Outcast’s main focus is Kyle (Patrick Fugit), who, when we meet him, is living in absolute squalor, his sister dropping by on occasion to try to force food and the most minute traces of civilization on him. From the outset – after a stunningly creepy cold open on the first episode and then the wonderfully unsettling title sequence has passed – Outcast distances itself from the stylized, slicked-back hair of fellow comic-book-show-of-the-season Preacher: Kyle’s squalor is indeed squalor, and his isolation is not played as cute or desirable. This is a person disturbed by his past, and as we get obscure glimpses of that past, we’re brought to empathize, as much as we’re able. Not that Kyle’s doing much to earn that empathy, with his tight-lipped, furrow-browed study of the world around him, and his semi-stalking of his ex-wife, and his brash interactions with the local Reverend (Philip Glenister), who’s taken an odd interest.
I mean, who are we watching? Just what is going on?

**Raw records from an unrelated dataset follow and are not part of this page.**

{"compound": "the gas-phase dissociative electron attachment e⁻ + GeCl4(py) → GeCl3(py) + Cl⁻", "system": "py: pyridine", "method": "ωB97M-V//ωB97X-D3(BJ)", "remark": "not checked against measurements", "thermodynamic energy threshold E_thr at 0 K [eV]": -0.27}
{"compound": "gas-phase dissociation TiCp(OMe)2⁺ → Ti(OMe)2⁺ + Cp", "method": "ωB97M-V//ωB97X-D3(BJ)", "remark": "not checked against measurements", "reaction energy for dissociation at 0 K [eV]": 3.86}
{"compound": "NH2- and H-covered AlN(10-10), each outermost Al bearing one NH2 and each outermost N one H", "system": "reaction N-H* + AlEt3 → N-AlEt2* + C2H6 (first ligand exchange), 0.93 nm² surface cell", "method": "HSE06-D3(BJ)//r²SCAN+rVV10", "remark": "r2SCAN+rVV10 missed its lab check on barriers", "forward reaction barrier from the adsorbed state [eV]": 1.11, "transition-state energy relative to the separated reactants [eV]": -0.61, "activation energy of the reverse reaction starting from the adsorbed products [eV]": 2.10}
{"compound": "single gas-phase pair of neutral O and Si atoms", "system": "for the lowest state found, signed by the polarity of the silicon end", "method": "scalar-relativistic r²SCAN", "μ(R = 0.8 Å) [D]": 1.10, "μ(R = 0.9 Å) [D]": 1.35, "μ(R = 1 Å) [D]": 1.52, "μ(R = 1.1 Å) [D]": 1.74, "μ(R = 1.2 Å) [D]": 2.01, "μ(R = 1.3 Å) [D]": 2.30}
{"compound": "In (single atom) / free-standing pristine 1L 1T-TiS2", "method": "HSE06+rVV10 on r²SCAN+rVV10 geometries", "remark": "not checked against measurements; assumes that the spin changes freely", "barrier to cross the sheet from its landing position [eV]": 4.13}
{"compound": "amorphous ternary oxide containing gallium and zinc in a mole ratio of 5 to 1", "system": "O atom (neighbours Ga at 1.83 Å (which has 4 O), Ga at 1.88 Å (4 O), Ga at 1.94 Å (3 O); 2.7 Å from the defect) at an O vacancy (charge +1; the missing O was bonded to 3 Ga; nearest metals Ga at 1.8 Å, Ga at 1.9 Å, Ga at 2.9 Å, Zn at 3.7 Å and Ga at 3.7 Å)", "method": "HSE06 on r²SCAN geometries", "remark": "not checked against measurements; a learned potential made the glass; this form is never the stable one in HSE06", "¹⁷O Fermi contact term [MHz]": -93.0, "smallest-magnitude principal component of the oxygen-17 hyperfine interaction [MHz]": -84.0, "intermediate-magnitude principal component of the oxygen-17 hyperfine interaction [MHz]": -84.0, "largest-magnitude principal value of the ¹⁷O hyperfine tensor [MHz]": -110}
{"compound": "NiSi(111) slab with Ni/Si termination carrying adsorbed Ni(CH3CH(CH3)NCHCHNC(CH3)CH3)", "method": "rev-vdW-DF2", "remark": "this method missed its lab check", "ΔE_form (ref. Ni(s), CH4(g), NH3(g), H2(g)) [eV]": 5.37}
{"compound": "N on O's site in amorphous In-Zn oxide (In:Zn = 1:3)", "system": "at an O site originally bonded to Zn at 2.02 Å, In at 2.11 Å, In at 2.11 Å, In at 2.45 Å", "method": "DD-PBE0", "remark": "a learned potential made the glass; not checked against measurements, and a related check on crystals missed; one site in one model", "(+1/-1) defect level below the bottom of the conduction band [eV]": 0.83, "(+1/-1) defect level above the top of the valence band [eV]": 1.95}
{"compound": "H3PO4-assisted hydrolysis of the Si–N bond in the silicon nitride cluster model Si(NH2)3-NHSiH3 in aqueous solution", "system": "microsolvated by 3 extra waters, 1 mol/L etchant, associative route", "method": "r²SCAN-D4/SMD//B3LYP-D4", "remark": "this method missed its lab check", "ΔG(TS5) vs. separated reactants (H transfer, 25 °C) [kJ/mol]": -42.9, "ΔG for forming the fifth intermediate, an adduct, from the separate reactants at 25 °C [kJ/mol]": -49.3, "free-energy change at 25 °C on going from the separated reactants to the sixth transition state (cleavage of the Si-N bond) [kJ/mol]": -25.8, "Gibbs free energy of the product complex relative to the separated reactants at 25 °C [kJ/mol]": -127.8}
{"compound": "reaction Ti(N(CH3)2)2Cl2* + Al* → Ti(N(CH3)2)2Cl* + AlCl* on Al-terminated γ-TiAl(110)", "method": "harmonic transition-state theory on r²SCAN+rVV10//rev-vdW-DF2", "remark": "the same calculation in rev-vdW-DF2 missed its lab check on barriers; the slab's lower magnetic state isn't used", "log₁₀(k1/s⁻¹), forward step, per site with θ = 1 for each adsorbed reactant, T = 200 °C": 8.1, "log₁₀(k1/s⁻¹), forward step, per site with θ = 1 for each adsorbed reactant, T = 300 °C": 8.9, "log₁₀(k1/s⁻¹), forward step, per site with θ = 1 for each adsorbed reactant, T = 400 °C": 9.5, "log₁₀(k_−1/s⁻¹), reverse step, per site with θ = 1 for each reacting adsorbate, T = 300 °C": 0.6}
{"compound": "the gas-phase dissociative ionization e⁻ + ZrCl3(OSiH3) → ZrCl3 + SiH3O⁺ (rearranged) + 2 e⁻", "method": "B2GP-PLYP-D3(BJ)//ωB97X-D3(BJ)", "remark": "not checked against measurements", "thermodynamic energy threshold E_thr at 0 K [eV]": 11.96}
{"compound": "a Ga dangling bond (backed by three N) near the interface of Al2O3 on Al0.25Ga0.75N(0001)", "system": "0.9 Å into the Al0.25Ga0.75N from interface 1, the Ga face, (0001), of Al0.25Ga0.75N against Al2O3, total charge 0, reaction: Ga• + NH3 → Ga-NH2 + H", "method": "r2SCAN", "remark": "one path at one site in one model; the released atom ends up bonded, not free; not checked against measurements", "barrier height for the reverse reaction [eV]": 0.38}
{"compound": "NdLuO3 with the ilmenite structure", "system": "zero applied stress", "method": "PBEsol", "remark": "not checked against measurements; the ilmenite-type cell's phonons weren't tested", "energy with the perovskite phase taken as zero [meV per formula unit]": 266.1}
{"compound": "β-Si3N4", "space_group": "P63/m", "system": "Zr on Si's site, neutral", "method": "r2SCAN", "Zr off-site displacement Δr [Å]": 0.16}
{"compound": "hydroxylated α-Al2O3(0001), with 15.3 bridging OH per nm²", "system": "band of the O-H stretch of weakly hydrogen-bonded OH bonded to two Al (the higher in wavenumber of 2 such; 2 modes per cell) at the reacting site after the step O-H* + MoOCl4 → O-MoOCl3* + HCl, 1.4 nm² cell", "method": "rev-vdW-DF2", "remark": "such values missed their lab check in r2SCAN+rVV10; the product may have lower forms", "intensity-weighted harmonic frequency ΣI_iω_i/ΣI_i [1/cm]": 3562}
{"compound": "gas-phase reaction Te(OEt)2 → TeH(OEt) + MeCHO", "method": "transition-state theory on ωB97M-V//PBE0-D3(BJ)", "remark": "not checked against measurements", "base-10 logarithm of the high-pressure limiting rate constant (in s⁻¹) at 200 °C": -7.6, "base-10 logarithm of the high-pressure limiting rate constant (in s⁻¹) at 300 °C": -3.9, "base-10 logarithm of the high-pressure limiting rate constant (in s⁻¹) at 400 °C": -1.3}
{"compound": "clean InN(10-10)", "system": "reaction Sc (adatom) + In (top layer) → Sc (top layer) + In (adatom) (incorporation of an adatom), 1.61 nm² cell", "method": "HSE06-D3(BJ)//r²SCAN+rVV10", "remark": "not checked against measurements; its electronic state is in doubt", "energy of incorporation, negative when favorable [eV]": -1.83}
{"compound": "MoSi2", "space_group": "I4/mmm, tetragonal", "system": "Ni_Si center", "method": "RPBE + defect scattering theory", "remark": "not checked against measurements; only the initial slope, as a whole at.% may add far less; may not be converged with the cell's size; it's magnetic in only some functionals", "direction-averaged residual resistivity per atomic percent in the dilute limit [μΩ cm per at.%]": 206}
{"compound": "CH2N(CH2)CH2C(CH2)O* fragmentation step giving CH2C(CH2)O* + CH2NCH2* on an Cu(111) slab", "method": "rev-vdW-DF2", "remark": "not checked against measurements", "energy change of the surface reaction, each species adsorbed on its own [eV]": -0.03}
{"compound": "an isolated pair of neutral K and Ti atoms", "system": "lowest electronic state found, the interaction energy over the bare nuclei's repulsion", "method": "scalar-relativistic r²SCAN", "remark": "not checked against measurements; r2SCAN's free Ti atom has a configuration that isn't the lowest in CCSD(T)", "V(r)/[Z₁Z₂e²/(4πε₀r)] at a separation of 0.8 Å": 0.0260, "V(r)/[Z₁Z₂e²/(4πε₀r)] at a separation of 0.9 Å": 0.0184, "V(r)/[Z₁Z₂e²/(4πε₀r)] at a separation of 1 Å": 0.0138, "V(r)/[Z₁Z₂e²/(4πε₀r)] at a separation of 1.1 Å": 0.0104, "V(r)/[Z₁Z₂e²/(4πε₀r)] at a separation of 1.2 Å": 0.00775, "V(r)/[Z₁Z₂e²/(4πε₀r)] at a separation of 1.3 Å": 0.00576}
{"compound": "thermal ALD of Mo on Mo(110) from MoH2(EtCp)2, then H2O", "system": "doses: 10 Pa for 2 s then 100 Pa for 10 s, with 5 s purges", "method": "a mean-field microkinetic model on rev-vdW-DF2 (worse than guessing on published processes)", "remark": "this model missed its lab check; the precursor already loosens a ligand as it lands; the model has no sink for the precursor's carbon, so any that stays limits growth; saturation is unsure, as dense layers rebuild the surface; no growth of Mo, with solid C favoured; that may be false, as this functional puts deposition too far uphill", "net per-cycle Mo growth at 300 °C [atoms/nm²]": 0.00}
{"compound": "SiO2 on Si(001) under 1.5% biaxial tension", "system": "O atom (bonded to 2 Si at 1.61 to 1.62 Å with an angle of 156°; 3.7 Å from the defect's centre; 2.1 Å into the amorphous SiO2 from the interface) at a Si dangling bond (backed by three Si) (charge 0; spin moment 1 μB; 0.9 Å into the Si from the interface) in a stack", "method": "r²SCAN ΔSCF on HSE06 geometries", "remark": "atoms' shifts narrowly missed their lab check; one small model of the interface; the mean of any spin-split line", "ΔEB(O 1s) referenced to the average line position inside the a-SiO2 layer without the defect [eV]": -0.09}
{"compound": "oxygen vacancy (V_O) in amorphous indium gallium zinc oxide with In:Ga:Zn = 1:1:2", "system": "162-atom model no. 7", "method": "r²SCAN + transition-state theory", "remark": "a learned potential made the glass; not checked against measurements; corrected for the glass's own relaxation", "log10 D_eff [cm²/s] (T = 100 °C, EF = CBM, trapping at q = 0)": -20.5, "log10 D_eff [cm²/s] (T = 200 °C, EF = CBM, trapping at q = 0)": -16.6, "log10 D_eff [cm²/s] (T = 300 °C, EF = CBM, trapping at q = 0)": -14.1, "log10 D_eff [cm²/s] (T = 400 °C, EF = CBM, trapping at q = 0)": -12.4}
{"compound": "Ru", "space_group": "P63/mmc", "system": "H migration by the interstitial mechanism, no tunneling, direction unspecified", "method": "r²SCAN + harmonic transition-state theory", "remark": "this method missed its lab check on activation energies", "diffusion coefficient ratio D(²H)/D(¹H) at 100 °C": 1.32, "diffusion coefficient ratio D(²H)/D(¹H) at 400 °C": 0.94, "diffusion coefficient ratio D(²H)/D(¹H) at 800 °C": 0.80}
{"compound": "wurtzite GaN", "space_group": "P63mc", "system": "interstitial H, charge +1, C3v symmetry, local vibrational mode: the 2nd highest of 2, mostly of atoms other than the defect's H, 2-fold degenerate, in a phonon gap", "method": "PBEsol at r²SCAN's lattice", "remark": "its lab check passed, but had no case like this", "wave number within the harmonic approximation [1/cm]": 490}
{"compound": "α-quartz GeO2", "space_group": "P3121, trigonal", "system": "Li_i center", "method": "DD-RSH-CAM", "remark": "a lower state may be missing; a further charge may be stable; this method missed its lab check", "maximum stable charge state [e]": 1, "minimum stable charge q_min [e]": 0.00}
{"compound": "SiH2Cl2 adsorbed on Si(100)-(2×1), with one OH and one H on each dimer, and every OH on the same side of the row", "system": "coverage 0.85 per nm², intact", "method": "ωB97M-V//r²SCAN+rVV10", "remark": "not checked against measurements", "electronic adsorption energy ΔE_ads, exothermic negative [eV]": -0.52}
{"compound": "a-InGaZnO4 obtained at a quenching rate of 3 K ps⁻¹", "system": "Ga atom (bonded to 5 O; 3.82 Å from the defect) at interstitial H (charge +1; as a hydroxyl; nearest metals Ga at 2.3 Å, Zn at 2.4 Å, Zn at 2.5 Å, Ga at 2.6 Å and Zn at 3.2 Å)", "method": "LAK on r²SCAN geometries", "remark": "such values missed their lab check; a learned potential made the glass", "nuclear quadrupole coupling constant C_Q of ⁷¹Ga [MHz]": -6.8}
{"compound": "gas-phase reaction Al(Me-amd)(CH3)2 → Al(CH3NC(CH3)NCH2)(CH3)2 + H", "system": "Me-amd: N,N'-dimethylacetamidinate", "method": "a collision-limit estimate on ωB97M(2)//PBE0-D3(BJ) with Lindemann falloff", "remark": "not checked against measurements", "log10 of the upper limit to the rate constant in s⁻¹ at 300 °C in 100 Pa of N2": -17.1}
{"compound": "amorphous In-Ga-Zn oxide (In:Ga:Zn = 10:1:1)", "system": "In atom (bonded to 5 O; to 6 O without the defect; 2.90 Å from the defect) at interstitial H (charge -1; as H on metal; nearest metals In at 1.8 Å, In at 2.1 Å, In at 2.9 Å, In at 2.9 Å and In at 3.2 Å)", "method": "HSE06 on r²SCAN geometries", "remark": "such values missed their lab check, which had only other elements; a learned potential made the glass; usually not the lowest form at this charge", "¹¹⁵In NMR quadrupolar coupling parameter C_Q [MHz]": -314}
{"compound": "2H-MoS2", "space_group": "P63/mmc", "system": "C on S's site next to N on S's site, 2H polytype, at the measured lattice, charge -1, atom: Mo with 1 C at 2.02 Å, 1 N at 2.04 Å and 4 S at 2.38 to 2.39 Å, 2.0 Å from the defect", "method": "r2SCAN", "Mo Bader charge q (ground state) [e]": 1.43, "Δq_Bader(Mo) relative to the pristine bulk [e]": 0.17}
{"compound": "zinc-blende SiGe", "space_group": "F-43m, cubic", "system": "C_Si-v_Si, atomically ordered alloy, net magnetization 0 μB/cell (q = 0), 1 μB/cell (q = -1)", "method": "DD-r²SCAN", "remark": "the same atoms are lower as another defect; the spin is unsure; a lower electronic state was found; such values missed their lab check", "reorganization energy in charge state 0, from the optimized geometry of charge state -1 [eV]": 0.20, "HR factor, q = 0, starting at the q = -1 geometry": 20, "effective vibrational energy ħΩ of the charge 0 state along the 0/-1 configuration coordinate [meV]": 10, "reorganization energy in charge state -1, from the optimized geometry of charge state 0 [eV]": 0.15, "HR factor, q = -1, starting at the q = 0 geometry": 16, "effective vibrational energy ħΩ of the charge -1 state along the 0/-1 configuration coordinate [meV]": 9}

The show reveals its dealings with demons; that Kyle has the power, it seems, to draw them out. Of course the pastor wants in. And so I kept waiting for the show to turn into the hunt the demon-of-the-week adventure series I knew had to be around the corner. …Only… Kyle wants none of that. And the process is anything but heroic or pretty, Kyle often resorting to violently beating the possessed. Our Pastor’s motives become questionable. Possessions are happening left and right and no one is getting involved. A mysterious, somewhat devilish man (Brent Spiner) moves to town and doesn’t act out any particular TV cliches. If I may make the comparison to Preacher again, but shows took their time in their first season to even hint at what they may be about; a valuable difference l, though, is that while Preacher filled this gap with attitude (all its characters are badass; its shooting style is “edgy”), Outcast fills it with characters. They all spiral out from Kyle – friends, detractors, family – but they all have important hands in the game, and get the script and screen time to show it. Outcast is about denying what we are, or dealing with the implications of accepting our inner beasts; its theme is wound around and stuck through every aspect of the show. This is why you can keep watching, despite maybe being unable to give an adequate plot rundown; there’s something compelling and unnerving about the world which the show inhabits (certainly nibbling at our own fears and concerns regarding the “face” we present to the public).
It’s still some steps away from being as affecting as its themes suggest. In part this is due to the long-way-around structure I’m praising, but also the good / evil debate has such varying levels of threat in the show that it takes Kyle having stakes in the game – his wife, his daughter – to make certain moments “matter.” This, I suspect, will always be something the show has trouble with, but if that’s the sacrifice for keeping the overall narrative on its toes, then absolutely so be it.
(An interesting side-note: according to wiki, Kirkman developed the show before the comic.)